[Aim of the exercise]:
Using the pyathena quickstart, answer these questions:
1. Which two connection parameters are described as mandatory?
2. What default value does the code give for the region name if AWS_REGION_NAME is not set?
3. What SQL statement is run as the sample query?

This quickstart demonstrates how to establish a connection to Amazon Athena, execute a simple SQL query, and fetch results using `pyathena`. It expects AWS credentials to be configured via environment variables, IAM roles, or `~/.aws/credentials` (handled by `boto3`). The `s3_staging_dir` and `region_name` are mandatory connection parameters.

import os
from pyathena import connect

# Configure these environment variables or replace with actual values
# AWS_S3_STAGING_DIR: S3 path for Athena query results (e.g., "s3://my-athena-results-bucket/")
# AWS_REGION_NAME: AWS region (e.g., "us-east-1")
# AWS_ACCESS_KEY_ID, AWS_SECRET_ACCESS_KEY, AWS_SESSION_TOKEN will be picked up by boto3 if not explicitly passed
s3_staging_dir = os.environ.get('AWS_S3_STAGING_DIR', 's3://your-athena-query-results-bucket/')
region_name = os.environ.get('AWS_REGION_NAME', 'us-east-1')
aws_access_key_id = os.environ.get('AWS_ACCESS_KEY_ID')
aws_secret_access_key = os.environ.get('AWS_SECRET_ACCESS_KEY')
aws_session_token = os.environ.get('AWS_SESSION_TOKEN')

# Ensure mandatory parameters are set
if not s3_staging_dir.startswith('s3://') or not region_name:
    print("Error: AWS_S3_STAGING_DIR and AWS_REGION_NAME must be set correctly.")
else:
    try:
        # Connect to Athena
        conn = connect(
            s3_staging_dir=s3_staging_dir,
            region_name=region_name,
            aws_access_key_id=aws_access_key_id, # Optional: boto3 usually handles this
            aws_secret_access_key=aws_secret_access_key, # Optional
            aws_session_token=aws_session_token # Optional
        )
        cursor = conn.cursor()

        # Execute a sample query
        cursor.execute("SELECT 1 as one, 'hello' as greeting")

        # Fetch results
        print("Query Results:")
        for row in cursor.fetchall():
            print(row)

        # Close cursor and connection
        cursor.close()
        conn.close()

    except Exception as e:
        print(f"An error occurred: {e}")
        print("Please ensure AWS credentials are configured (e.g., via environment variables, ~/.aws/credentials, or IAM role) and AWS_S3_STAGING_DIR and AWS_REGION_NAME are set correctly.")

[Stored data]:

## V₂HfHgO₈ (No. 82), temperature: 300
r2SCAN+U results
lattice thermal conductivity in its best direction at 300 K by the Boltzmann equation in r2SCAN+U: 3.30 W/(m K)
mean lattice thermal conductivity with one isotope of each element at 300 K by the Boltzmann equation in r2SCAN+U: 3.00 W/(m K)
share of the heat-carrying phonons' scattering that is by four-phonon collisions at 300 K by the Boltzmann equation in r2SCAN+U: 4.5 %
free path beyond which half of the heat is carried at 300 K by the Boltzmann equation in r2SCAN+U: 13.1 nm
lattice thermal conductivity along a at 300 K by the Boltzmann equation in r2SCAN+U: 3.30 W/(m K)
lattice thermal conductivity along b at 300 K by the Boltzmann equation in r2SCAN+U: 3.30 W/(m K)

## InSbS (C2/m)
phonons at Γ and the response to a field (r2SCAN+rVV10) results
static permittivity, as AMSET was given it: 11.1
polar phonon's effective energy: 31 meV

## Al2Ta6O11 (P-3m1)
r²SCAN results
mean linear thermal expansion at 300 K in the full quasi-harmonic approximation by r2SCAN: 4.0 10⁻⁶/K
share of the positive part of the expansion at 300 K that modes with a negative Grüneisen parameter cancel, by r2SCAN: 2 %
ratio of the lattice thermal conductivity to the linear expansion at 300 K in r2SCAN: 6.62 MW/m

## NiCo₂Fe₃Si₂ (No. 115)
r²SCAN results
shear modulus: 102 GPa
Young's modulus: 263 GPa

## Bi₃LaSr₃ (No. 9)
strained cells' stresses (r2SCAN+rVV10) results
longitudinal modulus, as AMSET was given it: 68 GPa

## TiRu₂Sb(112) surface (No. 139)
r2SCAN+rVV10 results
surface energy: 1.37 J/m2

## Al₂TlAuPd₂Ti₃Li₂ (No. 44)
B3LYP results
formation energy: -0.56 eV/atom

## BeReWTa(210) surface (No. 216)
r²SCAN results
surface energy: 2.23 J/m2

## W₄CaC₄(110) surface (No. 87)
GGA-PBEsol results
work function: 2.46 eV

## AlGe₂AsO₈ (No. 71)
r²SCAN results
magnetic moment: 0.00 μB/atom

## Sn₇Ti₆O₂₆ (No. 113)
r²SCAN results
computed band gap: 1.95 eV

## Ti₄GeN₂ (No. 63)
r²SCAN results
density: 5.63 g/cm³
energy above competing phases: 46 meV/atom
cohesive energy: 6.01 eV/atom
states at Fermi level: 0.46 per eV per atom

## VTiMgO₄ (No. 91)
r2SCAN+U results
bulk modulus: 166 GPa

## lead titanate (PbTiO₃) (No. 55)
r2SCANh results
computed band gap: 2.57 eV

## GeSi2As (P-3m1)
r2SCAN+D4 results
bulk modulus: 47 GPa

## scheelite-type zirconium germanate
r²SCAN results
magnetic moment: 0.00 μB/atom

## FeF4 (C2/c), temperature: 300
HSE06 results
remark: without scattering by spins
lattice thermal conductivity in its best direction at 300 K by the Boltzmann equation in HSE06: 1.38 W/(m K)
mean lattice thermal conductivity with one isotope of each element at 300 K by the Boltzmann equation in HSE06: 1.11 W/(m K)
lattice thermal conductivity along a at 300 K by the Boltzmann equation in HSE06: 1.38 W/(m K)
lattice thermal conductivity along b at 300 K by the Boltzmann equation in HSE06: 1.38 W/(m K)
lattice thermal conductivity along c at 300 K by the Boltzmann equation in HSE06: 0.58 W/(m K)

## Ba4PtP2 (I-42d), temperature: 600, bands: hse06, carriers: electrons, doping: 19
AMSET without the carriers' screening of phonons (r2SCAN's bands fitted to HSE06's, with spin-orbit coupling) results
mobility of electrons at 600 K by AMSET: 18 cm²/(V s)
mobility of electrons at 600 K by AMSET along the second-best axis: 5 cm²/(V s)
share of polar phonons in the pure crystal's scattering of electrons at 600 K: 96 %
rate at which polar phonons scatter electrons in the pure crystal at 600 K: 199.1 per ps
mobility with 10¹⁹ electrons per cm³ at 600 K by AMSET: 17 cm²/(V s)
conductivity with 10¹⁹ electrons per cm³ at 600 K by AMSET: 28 S/cm

## Mo₂NbHg₂KTe₃Se₃ (No. 157)
r2SCAN+rVV10 results
formation energy: -0.61 eV/atom

## Au₄AgI₃Br₂ (No. 20)
HSEsol results
volume: 32.0 Å³/atom

## Al₁₂CuTb₄ (No. 229)
r²SCAN results
remark: 4f moments left out
magnetic moment: 0.00 μB/atom

## NiMg₃O₄ (No. 123), temperature: 300, grain: 20
Boltzmann equation in PET-OMat, on a structure that the potential relaxed and DFT didn't results
mean lattice thermal conductivity in grains of 20 nm at 300 K by the Boltzmann equation in a learned potential: 8.81 W/(m K)

## α-beryllium oxide, temperature: 300, grain: 20
r²SCAN results
lattice thermal conductivity in its best direction at 300 K by the Boltzmann equation in r2SCAN: 380.71 W/(m K)
mean lattice thermal conductivity with one isotope of each element at 300 K by the Boltzmann equation in r2SCAN: 386.50 W/(m K)
share of the heat-carrying phonons' scattering that is by four-phonon collisions at 300 K by the Boltzmann equation in r2SCAN: 5.1 %
free path beyond which half of the heat is carried at 300 K by the Boltzmann equation in r2SCAN: 103.2 nm
lattice thermal conductivity along a at 300 K by the Boltzmann equation in r2SCAN: 380.71 W/(m K)
lattice thermal conductivity along b at 300 K by the Boltzmann equation in r2SCAN: 380.71 W/(m K)
observed: thermal conductivity = 370 W/(m K) (bromellite, in the basal plane)

## MgSi₈C₈ (No. 166)
HSE06 results
computed band gap: 2.10 eV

[Final answer]:
1. `s3_staging_dir` and `region_name`
2. `us-east-1`
3. `SELECT 1 as one, 'hello' as greeting`